### Task details
Of the records that follow, copy only the lines from the line containing "K2CoCl2F4 & C2/m, no." to the line containing "Tl2CdGeSe4 & I-42m, no.", both included, exactly as written.

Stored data
-----

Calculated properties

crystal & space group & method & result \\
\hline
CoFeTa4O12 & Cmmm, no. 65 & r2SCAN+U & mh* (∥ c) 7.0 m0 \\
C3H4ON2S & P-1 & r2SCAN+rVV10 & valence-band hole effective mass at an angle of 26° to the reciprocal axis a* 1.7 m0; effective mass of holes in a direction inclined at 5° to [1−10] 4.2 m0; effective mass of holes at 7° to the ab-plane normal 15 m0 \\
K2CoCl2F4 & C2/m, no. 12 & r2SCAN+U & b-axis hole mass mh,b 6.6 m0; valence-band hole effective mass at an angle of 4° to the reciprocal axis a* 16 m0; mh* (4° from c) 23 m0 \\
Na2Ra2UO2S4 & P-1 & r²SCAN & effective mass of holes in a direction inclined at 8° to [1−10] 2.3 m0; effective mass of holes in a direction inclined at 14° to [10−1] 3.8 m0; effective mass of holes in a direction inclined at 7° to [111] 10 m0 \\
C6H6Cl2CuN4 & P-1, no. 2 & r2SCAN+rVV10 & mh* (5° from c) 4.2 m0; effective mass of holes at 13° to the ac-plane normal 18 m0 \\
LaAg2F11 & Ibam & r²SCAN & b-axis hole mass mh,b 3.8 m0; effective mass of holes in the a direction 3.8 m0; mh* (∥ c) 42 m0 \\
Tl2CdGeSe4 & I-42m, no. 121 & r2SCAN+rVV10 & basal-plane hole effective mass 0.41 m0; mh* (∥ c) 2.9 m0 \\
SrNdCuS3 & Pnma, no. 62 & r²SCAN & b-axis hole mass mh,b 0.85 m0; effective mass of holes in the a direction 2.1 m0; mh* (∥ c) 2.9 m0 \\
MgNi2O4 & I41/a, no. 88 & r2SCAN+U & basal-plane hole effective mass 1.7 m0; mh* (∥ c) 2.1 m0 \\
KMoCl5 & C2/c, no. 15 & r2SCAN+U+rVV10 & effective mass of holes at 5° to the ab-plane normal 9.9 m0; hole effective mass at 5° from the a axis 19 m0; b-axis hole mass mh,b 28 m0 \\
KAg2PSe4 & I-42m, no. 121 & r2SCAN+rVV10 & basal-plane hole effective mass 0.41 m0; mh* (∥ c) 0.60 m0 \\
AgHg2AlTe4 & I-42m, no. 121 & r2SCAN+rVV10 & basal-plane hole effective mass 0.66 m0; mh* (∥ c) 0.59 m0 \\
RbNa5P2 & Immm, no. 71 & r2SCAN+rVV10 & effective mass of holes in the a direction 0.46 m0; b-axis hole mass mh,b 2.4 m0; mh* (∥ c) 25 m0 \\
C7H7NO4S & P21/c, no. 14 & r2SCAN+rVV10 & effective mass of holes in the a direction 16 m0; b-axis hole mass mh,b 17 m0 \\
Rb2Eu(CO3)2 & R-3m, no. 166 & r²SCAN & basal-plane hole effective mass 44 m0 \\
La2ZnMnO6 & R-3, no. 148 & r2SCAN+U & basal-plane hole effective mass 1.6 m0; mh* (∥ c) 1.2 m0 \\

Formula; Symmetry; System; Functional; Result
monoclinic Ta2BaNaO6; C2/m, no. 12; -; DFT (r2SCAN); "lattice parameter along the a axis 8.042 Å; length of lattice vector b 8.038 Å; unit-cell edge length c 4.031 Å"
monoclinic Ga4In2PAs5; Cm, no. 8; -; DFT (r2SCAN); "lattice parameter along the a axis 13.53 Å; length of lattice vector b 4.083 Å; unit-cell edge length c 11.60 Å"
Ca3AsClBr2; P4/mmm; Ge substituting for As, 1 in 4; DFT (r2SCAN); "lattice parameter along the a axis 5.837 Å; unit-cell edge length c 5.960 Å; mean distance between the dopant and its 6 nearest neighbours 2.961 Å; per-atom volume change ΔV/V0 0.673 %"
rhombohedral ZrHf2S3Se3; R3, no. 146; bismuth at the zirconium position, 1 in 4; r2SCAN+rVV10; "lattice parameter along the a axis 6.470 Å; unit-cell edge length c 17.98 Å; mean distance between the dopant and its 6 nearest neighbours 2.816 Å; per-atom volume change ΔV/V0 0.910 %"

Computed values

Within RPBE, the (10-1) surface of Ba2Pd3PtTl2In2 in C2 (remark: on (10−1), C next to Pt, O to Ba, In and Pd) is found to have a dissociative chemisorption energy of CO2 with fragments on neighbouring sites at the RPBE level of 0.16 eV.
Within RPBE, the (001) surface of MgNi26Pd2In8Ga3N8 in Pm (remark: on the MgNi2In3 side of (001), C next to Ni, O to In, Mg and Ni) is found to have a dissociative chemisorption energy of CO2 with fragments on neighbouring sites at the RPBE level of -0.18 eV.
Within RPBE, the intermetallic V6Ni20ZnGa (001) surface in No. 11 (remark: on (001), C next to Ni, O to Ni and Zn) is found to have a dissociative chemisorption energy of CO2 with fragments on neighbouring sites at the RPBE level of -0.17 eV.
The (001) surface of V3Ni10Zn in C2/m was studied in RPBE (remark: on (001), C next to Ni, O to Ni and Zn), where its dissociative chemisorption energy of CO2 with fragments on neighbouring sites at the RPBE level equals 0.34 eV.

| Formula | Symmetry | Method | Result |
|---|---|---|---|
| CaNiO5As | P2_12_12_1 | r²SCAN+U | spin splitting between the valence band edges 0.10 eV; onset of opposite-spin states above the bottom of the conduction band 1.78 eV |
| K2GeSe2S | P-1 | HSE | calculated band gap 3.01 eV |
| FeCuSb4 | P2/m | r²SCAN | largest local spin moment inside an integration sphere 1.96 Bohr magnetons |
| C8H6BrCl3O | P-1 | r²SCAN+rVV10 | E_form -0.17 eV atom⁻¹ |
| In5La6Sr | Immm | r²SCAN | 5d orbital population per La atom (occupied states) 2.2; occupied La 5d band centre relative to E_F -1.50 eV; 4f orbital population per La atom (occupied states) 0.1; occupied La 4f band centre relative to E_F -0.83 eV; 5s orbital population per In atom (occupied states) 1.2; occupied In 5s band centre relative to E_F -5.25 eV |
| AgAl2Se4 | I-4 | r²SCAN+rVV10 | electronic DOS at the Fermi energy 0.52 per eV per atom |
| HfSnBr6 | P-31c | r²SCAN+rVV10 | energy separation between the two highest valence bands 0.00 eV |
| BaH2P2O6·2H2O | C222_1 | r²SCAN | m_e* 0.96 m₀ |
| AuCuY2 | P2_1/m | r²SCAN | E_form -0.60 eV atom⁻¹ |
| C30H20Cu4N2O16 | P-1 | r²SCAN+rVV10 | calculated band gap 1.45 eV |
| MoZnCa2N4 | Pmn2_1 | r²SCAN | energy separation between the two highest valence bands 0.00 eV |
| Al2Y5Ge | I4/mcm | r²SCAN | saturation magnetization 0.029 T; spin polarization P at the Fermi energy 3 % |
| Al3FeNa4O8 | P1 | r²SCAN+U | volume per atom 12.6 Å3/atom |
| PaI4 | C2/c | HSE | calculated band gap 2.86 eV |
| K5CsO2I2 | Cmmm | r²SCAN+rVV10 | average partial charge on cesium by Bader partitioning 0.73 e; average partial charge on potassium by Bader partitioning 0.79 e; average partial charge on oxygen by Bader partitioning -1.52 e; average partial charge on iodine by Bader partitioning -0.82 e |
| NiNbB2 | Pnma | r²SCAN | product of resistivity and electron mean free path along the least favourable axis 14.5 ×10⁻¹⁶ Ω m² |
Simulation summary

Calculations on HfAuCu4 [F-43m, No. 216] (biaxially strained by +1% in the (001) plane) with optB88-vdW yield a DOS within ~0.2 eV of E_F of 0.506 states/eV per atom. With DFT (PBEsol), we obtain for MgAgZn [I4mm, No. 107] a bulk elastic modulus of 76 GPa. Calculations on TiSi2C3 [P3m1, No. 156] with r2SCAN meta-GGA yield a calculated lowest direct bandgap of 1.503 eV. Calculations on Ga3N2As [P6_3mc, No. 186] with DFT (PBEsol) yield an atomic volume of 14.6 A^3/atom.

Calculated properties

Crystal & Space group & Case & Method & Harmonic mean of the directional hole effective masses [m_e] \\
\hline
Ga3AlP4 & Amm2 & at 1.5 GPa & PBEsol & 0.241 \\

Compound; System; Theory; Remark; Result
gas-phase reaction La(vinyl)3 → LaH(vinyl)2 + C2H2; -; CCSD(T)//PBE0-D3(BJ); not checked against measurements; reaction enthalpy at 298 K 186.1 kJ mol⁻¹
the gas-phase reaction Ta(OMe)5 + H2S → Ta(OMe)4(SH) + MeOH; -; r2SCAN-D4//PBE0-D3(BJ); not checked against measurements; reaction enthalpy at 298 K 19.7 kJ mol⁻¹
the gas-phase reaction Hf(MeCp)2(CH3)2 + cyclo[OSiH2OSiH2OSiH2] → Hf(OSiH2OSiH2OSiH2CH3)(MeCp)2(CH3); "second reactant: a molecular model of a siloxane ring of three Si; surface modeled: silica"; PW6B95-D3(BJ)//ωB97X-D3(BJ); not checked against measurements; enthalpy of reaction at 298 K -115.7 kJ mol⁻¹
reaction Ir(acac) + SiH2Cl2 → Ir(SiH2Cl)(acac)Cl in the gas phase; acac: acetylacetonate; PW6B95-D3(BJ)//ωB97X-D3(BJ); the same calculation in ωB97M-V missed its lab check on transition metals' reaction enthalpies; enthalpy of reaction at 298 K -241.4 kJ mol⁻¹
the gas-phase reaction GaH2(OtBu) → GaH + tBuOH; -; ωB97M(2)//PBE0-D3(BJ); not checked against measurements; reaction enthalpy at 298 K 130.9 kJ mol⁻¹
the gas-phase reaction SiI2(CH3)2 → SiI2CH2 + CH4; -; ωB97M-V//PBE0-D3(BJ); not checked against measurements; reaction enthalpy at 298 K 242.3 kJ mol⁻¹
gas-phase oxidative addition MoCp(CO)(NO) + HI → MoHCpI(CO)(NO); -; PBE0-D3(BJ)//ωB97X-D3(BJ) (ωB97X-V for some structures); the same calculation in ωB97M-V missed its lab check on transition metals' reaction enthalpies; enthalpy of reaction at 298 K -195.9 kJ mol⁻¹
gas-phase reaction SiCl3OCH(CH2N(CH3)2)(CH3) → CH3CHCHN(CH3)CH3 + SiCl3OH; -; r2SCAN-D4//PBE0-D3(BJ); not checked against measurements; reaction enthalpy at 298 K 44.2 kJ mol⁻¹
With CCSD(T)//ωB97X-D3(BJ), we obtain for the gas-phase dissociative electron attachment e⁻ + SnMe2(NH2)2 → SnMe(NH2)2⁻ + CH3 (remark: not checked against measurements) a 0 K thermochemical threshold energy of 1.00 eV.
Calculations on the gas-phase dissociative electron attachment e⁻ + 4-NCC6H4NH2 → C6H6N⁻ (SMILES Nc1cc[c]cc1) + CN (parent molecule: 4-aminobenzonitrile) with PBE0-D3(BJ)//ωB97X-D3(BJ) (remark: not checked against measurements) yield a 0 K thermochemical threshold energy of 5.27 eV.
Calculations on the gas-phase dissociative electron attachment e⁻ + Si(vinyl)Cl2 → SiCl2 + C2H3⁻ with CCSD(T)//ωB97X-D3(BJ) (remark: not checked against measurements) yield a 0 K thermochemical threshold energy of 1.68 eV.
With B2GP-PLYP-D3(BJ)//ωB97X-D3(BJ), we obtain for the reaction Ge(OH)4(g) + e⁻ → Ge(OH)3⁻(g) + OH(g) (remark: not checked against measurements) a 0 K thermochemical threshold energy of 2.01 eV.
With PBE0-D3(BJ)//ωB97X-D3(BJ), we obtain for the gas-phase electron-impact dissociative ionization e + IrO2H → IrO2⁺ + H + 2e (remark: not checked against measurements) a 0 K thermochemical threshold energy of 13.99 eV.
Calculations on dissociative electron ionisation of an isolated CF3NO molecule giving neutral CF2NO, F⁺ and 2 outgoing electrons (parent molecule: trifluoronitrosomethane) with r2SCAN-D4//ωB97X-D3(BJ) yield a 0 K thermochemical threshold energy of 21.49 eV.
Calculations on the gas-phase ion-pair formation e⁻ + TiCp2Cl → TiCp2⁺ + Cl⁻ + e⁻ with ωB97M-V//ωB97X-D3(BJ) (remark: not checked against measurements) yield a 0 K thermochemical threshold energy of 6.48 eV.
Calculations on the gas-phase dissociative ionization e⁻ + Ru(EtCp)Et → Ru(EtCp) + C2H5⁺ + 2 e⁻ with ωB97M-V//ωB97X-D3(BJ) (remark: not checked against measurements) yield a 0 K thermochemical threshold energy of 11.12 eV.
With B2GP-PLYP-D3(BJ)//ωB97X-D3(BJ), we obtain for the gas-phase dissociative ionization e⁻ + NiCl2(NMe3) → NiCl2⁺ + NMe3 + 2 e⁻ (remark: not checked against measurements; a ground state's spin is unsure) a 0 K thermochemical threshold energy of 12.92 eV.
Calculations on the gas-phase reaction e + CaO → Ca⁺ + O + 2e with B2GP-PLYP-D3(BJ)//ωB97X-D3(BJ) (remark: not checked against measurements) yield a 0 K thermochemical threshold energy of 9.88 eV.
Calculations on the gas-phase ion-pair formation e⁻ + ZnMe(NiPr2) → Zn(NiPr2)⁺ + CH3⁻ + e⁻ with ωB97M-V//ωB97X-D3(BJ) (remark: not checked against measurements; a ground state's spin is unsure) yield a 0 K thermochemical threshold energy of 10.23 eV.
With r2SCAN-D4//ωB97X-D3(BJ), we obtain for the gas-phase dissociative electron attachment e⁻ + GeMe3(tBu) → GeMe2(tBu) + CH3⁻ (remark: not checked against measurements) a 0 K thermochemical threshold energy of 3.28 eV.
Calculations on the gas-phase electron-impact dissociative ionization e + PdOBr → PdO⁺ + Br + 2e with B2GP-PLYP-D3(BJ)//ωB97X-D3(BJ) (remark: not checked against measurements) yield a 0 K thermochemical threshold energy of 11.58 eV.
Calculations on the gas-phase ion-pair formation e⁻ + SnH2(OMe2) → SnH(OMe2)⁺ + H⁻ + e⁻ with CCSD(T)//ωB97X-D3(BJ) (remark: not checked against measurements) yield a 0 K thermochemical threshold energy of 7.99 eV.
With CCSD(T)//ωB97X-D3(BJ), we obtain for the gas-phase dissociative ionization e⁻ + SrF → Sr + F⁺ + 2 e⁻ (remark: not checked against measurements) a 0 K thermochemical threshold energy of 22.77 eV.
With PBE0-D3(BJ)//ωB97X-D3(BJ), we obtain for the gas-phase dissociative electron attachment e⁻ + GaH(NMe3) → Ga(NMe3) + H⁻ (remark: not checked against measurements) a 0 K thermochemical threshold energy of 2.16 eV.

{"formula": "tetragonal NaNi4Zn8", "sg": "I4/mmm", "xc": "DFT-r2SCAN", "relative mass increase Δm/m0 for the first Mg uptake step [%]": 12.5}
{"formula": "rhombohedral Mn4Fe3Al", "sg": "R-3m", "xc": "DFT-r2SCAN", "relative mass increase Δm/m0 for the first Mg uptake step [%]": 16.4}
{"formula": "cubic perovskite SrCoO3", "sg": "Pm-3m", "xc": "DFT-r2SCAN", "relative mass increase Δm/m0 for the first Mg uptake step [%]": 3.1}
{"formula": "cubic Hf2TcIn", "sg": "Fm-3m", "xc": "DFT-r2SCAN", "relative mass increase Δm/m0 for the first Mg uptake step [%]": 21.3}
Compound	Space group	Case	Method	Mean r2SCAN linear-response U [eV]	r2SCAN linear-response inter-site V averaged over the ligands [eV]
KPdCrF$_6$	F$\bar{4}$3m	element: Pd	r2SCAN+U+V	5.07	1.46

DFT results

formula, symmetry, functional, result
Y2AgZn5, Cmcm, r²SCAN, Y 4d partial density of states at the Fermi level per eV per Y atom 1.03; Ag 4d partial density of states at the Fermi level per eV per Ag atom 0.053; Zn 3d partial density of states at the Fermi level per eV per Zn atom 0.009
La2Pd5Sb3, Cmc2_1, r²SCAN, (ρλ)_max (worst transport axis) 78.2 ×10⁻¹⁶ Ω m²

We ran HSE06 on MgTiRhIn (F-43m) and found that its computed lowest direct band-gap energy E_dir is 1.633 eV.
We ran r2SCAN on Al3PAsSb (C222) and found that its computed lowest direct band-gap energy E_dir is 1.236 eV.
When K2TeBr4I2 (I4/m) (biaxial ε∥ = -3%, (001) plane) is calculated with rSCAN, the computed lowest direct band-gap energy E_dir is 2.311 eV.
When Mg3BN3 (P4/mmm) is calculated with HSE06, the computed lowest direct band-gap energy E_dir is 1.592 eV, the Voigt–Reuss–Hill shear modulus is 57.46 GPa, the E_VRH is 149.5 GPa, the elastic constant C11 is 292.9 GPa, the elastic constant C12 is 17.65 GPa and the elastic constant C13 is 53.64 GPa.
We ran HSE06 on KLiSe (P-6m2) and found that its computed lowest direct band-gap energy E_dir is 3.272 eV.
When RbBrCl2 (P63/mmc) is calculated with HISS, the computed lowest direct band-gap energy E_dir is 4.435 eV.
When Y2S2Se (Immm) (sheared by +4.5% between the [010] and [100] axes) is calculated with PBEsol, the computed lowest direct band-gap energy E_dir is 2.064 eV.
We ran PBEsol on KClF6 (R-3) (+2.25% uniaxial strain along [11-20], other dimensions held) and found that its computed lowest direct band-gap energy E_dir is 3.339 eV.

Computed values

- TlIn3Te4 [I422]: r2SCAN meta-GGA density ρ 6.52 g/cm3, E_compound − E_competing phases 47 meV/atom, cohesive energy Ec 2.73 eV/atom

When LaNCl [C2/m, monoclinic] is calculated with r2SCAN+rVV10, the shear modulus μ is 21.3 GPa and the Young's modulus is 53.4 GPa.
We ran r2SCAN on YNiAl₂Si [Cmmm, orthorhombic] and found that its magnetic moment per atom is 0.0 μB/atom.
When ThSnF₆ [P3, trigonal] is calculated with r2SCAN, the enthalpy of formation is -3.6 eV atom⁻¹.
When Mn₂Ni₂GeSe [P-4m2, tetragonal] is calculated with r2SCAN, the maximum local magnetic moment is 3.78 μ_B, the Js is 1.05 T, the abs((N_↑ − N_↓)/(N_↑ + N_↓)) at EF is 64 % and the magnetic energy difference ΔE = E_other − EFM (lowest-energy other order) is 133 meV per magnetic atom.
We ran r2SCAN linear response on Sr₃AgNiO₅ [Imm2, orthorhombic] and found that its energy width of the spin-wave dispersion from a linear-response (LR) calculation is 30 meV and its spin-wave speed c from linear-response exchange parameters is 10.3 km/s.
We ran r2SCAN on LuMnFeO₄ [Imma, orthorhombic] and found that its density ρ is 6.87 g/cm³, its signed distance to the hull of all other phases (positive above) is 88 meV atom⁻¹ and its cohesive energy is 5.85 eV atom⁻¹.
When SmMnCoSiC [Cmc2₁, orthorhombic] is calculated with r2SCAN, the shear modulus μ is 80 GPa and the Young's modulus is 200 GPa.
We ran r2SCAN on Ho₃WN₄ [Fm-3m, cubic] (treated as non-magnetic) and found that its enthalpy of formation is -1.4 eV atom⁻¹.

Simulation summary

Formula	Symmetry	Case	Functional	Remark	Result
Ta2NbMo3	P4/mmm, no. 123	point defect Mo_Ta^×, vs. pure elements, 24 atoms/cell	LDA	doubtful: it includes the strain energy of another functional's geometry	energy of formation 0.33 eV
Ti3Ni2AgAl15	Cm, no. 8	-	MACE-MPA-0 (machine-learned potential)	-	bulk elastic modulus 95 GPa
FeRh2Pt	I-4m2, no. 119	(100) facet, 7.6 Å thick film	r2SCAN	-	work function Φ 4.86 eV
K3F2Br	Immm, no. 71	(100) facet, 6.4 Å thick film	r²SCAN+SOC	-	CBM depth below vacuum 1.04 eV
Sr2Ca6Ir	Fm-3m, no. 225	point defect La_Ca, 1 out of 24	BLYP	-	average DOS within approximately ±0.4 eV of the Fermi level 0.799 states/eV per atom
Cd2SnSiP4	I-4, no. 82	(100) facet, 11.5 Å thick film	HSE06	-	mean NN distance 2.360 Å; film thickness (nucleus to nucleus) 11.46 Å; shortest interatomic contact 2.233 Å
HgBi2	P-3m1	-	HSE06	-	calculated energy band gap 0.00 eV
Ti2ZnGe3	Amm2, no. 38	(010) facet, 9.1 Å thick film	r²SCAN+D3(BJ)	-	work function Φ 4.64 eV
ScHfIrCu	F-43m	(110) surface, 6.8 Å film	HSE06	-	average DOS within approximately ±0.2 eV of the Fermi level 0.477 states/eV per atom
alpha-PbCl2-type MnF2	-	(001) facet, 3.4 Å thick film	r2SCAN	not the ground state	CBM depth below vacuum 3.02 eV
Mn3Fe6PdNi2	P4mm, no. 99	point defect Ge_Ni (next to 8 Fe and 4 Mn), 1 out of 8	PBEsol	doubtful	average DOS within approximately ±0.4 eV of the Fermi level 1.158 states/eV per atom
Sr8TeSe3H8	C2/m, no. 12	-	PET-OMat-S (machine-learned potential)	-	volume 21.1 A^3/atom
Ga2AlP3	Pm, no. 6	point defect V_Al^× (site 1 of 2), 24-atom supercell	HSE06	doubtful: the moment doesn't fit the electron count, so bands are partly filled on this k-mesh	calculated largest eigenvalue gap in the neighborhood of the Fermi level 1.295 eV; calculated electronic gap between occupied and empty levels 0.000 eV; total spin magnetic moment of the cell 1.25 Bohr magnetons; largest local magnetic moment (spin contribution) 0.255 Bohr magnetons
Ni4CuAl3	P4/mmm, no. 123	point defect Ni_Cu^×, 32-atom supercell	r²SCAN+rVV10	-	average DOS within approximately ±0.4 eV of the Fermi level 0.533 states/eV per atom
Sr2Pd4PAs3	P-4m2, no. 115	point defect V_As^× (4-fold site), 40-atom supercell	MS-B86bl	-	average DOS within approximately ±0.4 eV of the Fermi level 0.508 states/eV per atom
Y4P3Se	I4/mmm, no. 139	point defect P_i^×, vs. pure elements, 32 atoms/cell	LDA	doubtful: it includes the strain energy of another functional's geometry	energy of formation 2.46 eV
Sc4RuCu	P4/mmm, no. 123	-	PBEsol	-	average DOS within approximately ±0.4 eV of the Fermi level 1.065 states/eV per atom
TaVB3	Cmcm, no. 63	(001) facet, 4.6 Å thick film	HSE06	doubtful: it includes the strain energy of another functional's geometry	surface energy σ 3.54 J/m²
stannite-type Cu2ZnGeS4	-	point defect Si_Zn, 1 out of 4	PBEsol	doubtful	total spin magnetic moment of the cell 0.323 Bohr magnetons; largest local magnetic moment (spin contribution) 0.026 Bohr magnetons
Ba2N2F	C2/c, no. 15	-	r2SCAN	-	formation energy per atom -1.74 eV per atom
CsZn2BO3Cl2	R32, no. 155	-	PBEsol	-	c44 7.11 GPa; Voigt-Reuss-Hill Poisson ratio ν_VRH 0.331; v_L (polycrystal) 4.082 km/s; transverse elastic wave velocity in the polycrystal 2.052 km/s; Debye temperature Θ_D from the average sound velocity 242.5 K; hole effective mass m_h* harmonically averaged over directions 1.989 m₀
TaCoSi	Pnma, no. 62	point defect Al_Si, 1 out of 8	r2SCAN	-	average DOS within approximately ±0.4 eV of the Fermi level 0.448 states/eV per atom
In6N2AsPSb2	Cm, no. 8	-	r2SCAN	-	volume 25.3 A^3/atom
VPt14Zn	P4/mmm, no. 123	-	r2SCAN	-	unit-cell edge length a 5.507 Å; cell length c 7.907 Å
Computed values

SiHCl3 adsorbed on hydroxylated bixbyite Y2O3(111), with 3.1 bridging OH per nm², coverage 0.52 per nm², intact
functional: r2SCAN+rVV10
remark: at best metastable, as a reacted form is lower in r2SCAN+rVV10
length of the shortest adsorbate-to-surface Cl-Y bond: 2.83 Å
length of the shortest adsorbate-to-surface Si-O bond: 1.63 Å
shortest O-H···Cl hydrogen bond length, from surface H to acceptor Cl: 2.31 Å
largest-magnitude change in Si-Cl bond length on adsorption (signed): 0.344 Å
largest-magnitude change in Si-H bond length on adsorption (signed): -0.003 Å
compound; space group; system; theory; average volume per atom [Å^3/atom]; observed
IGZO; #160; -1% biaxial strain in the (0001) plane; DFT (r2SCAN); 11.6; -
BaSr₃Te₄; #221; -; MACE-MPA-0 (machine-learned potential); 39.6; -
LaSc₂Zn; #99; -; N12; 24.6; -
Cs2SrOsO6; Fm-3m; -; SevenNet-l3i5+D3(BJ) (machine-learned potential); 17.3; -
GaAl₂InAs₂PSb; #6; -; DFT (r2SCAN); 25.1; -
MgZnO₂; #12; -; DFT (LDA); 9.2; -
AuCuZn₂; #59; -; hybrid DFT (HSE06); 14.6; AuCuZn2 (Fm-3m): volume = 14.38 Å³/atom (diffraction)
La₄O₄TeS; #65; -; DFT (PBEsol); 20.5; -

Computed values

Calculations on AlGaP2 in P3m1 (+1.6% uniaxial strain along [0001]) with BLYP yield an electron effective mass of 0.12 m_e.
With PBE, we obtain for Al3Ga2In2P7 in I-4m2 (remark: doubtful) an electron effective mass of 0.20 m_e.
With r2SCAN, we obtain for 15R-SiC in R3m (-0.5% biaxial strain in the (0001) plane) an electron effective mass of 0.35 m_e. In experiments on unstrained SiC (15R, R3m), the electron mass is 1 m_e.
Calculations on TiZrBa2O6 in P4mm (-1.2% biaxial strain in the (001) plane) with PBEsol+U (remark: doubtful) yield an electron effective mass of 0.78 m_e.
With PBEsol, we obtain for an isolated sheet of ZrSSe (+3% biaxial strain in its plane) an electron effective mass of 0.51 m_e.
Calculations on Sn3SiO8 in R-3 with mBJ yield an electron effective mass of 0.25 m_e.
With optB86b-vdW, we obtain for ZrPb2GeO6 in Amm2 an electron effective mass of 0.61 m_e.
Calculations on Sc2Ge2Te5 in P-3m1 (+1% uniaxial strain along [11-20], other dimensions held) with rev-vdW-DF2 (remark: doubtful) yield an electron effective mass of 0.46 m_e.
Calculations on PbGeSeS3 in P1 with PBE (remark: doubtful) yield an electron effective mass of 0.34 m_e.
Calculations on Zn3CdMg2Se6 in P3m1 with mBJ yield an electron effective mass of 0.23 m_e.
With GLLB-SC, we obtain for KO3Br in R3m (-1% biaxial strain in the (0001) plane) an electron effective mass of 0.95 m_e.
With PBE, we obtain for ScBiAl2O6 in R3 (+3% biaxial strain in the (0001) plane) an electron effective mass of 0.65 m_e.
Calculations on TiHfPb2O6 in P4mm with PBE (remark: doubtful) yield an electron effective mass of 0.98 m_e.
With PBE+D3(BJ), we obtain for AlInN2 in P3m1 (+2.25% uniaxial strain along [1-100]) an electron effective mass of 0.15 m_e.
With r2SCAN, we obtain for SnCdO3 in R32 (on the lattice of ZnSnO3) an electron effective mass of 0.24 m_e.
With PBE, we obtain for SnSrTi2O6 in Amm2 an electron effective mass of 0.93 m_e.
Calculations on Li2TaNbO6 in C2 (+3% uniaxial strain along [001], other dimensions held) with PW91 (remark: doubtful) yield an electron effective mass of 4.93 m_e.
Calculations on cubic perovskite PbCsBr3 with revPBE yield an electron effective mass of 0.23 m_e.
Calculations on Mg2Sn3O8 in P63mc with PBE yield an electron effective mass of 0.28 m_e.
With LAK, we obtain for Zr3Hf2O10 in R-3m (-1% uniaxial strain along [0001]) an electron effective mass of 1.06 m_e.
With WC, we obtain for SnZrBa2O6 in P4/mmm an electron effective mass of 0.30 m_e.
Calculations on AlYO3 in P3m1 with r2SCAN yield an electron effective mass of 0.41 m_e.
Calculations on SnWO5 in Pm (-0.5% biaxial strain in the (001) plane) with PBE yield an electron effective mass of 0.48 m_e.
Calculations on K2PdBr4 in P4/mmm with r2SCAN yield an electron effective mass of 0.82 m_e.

-----

### Solved problem
K2CoCl2F4 & C2/m, no. 12 & r2SCAN+U & b-axis hole mass mh,b 6.6 m0; valence-band hole effective mass at an angle of 4° to the reciprocal axis a* 16 m0; mh* (4° from c) 23 m0 \\
Na2Ra2UO2S4 & P-1 & r²SCAN & effective mass of holes in a direction inclined at 8° to [1−10] 2.3 m0; effective mass of holes in a direction inclined at 14° to [10−1] 3.8 m0; effective mass of holes in a direction inclined at 7° to [111] 10 m0 \\
C6H6Cl2CuN4 & P-1, no. 2 & r2SCAN+rVV10 & mh* (5° from c) 4.2 m0; effective mass of holes at 13° to the ac-plane normal 18 m0 \\
LaAg2F11 & Ibam & r²SCAN & b-axis hole mass mh,b 3.8 m0; effective mass of holes in the a direction 3.8 m0; mh* (∥ c) 42 m0 \\
Tl2CdGeSe4 & I-42m, no. 121 & r2SCAN+rVV10 & basal-plane hole effective mass 0.41 m0; mh* (∥ c) 2.9 m0 \\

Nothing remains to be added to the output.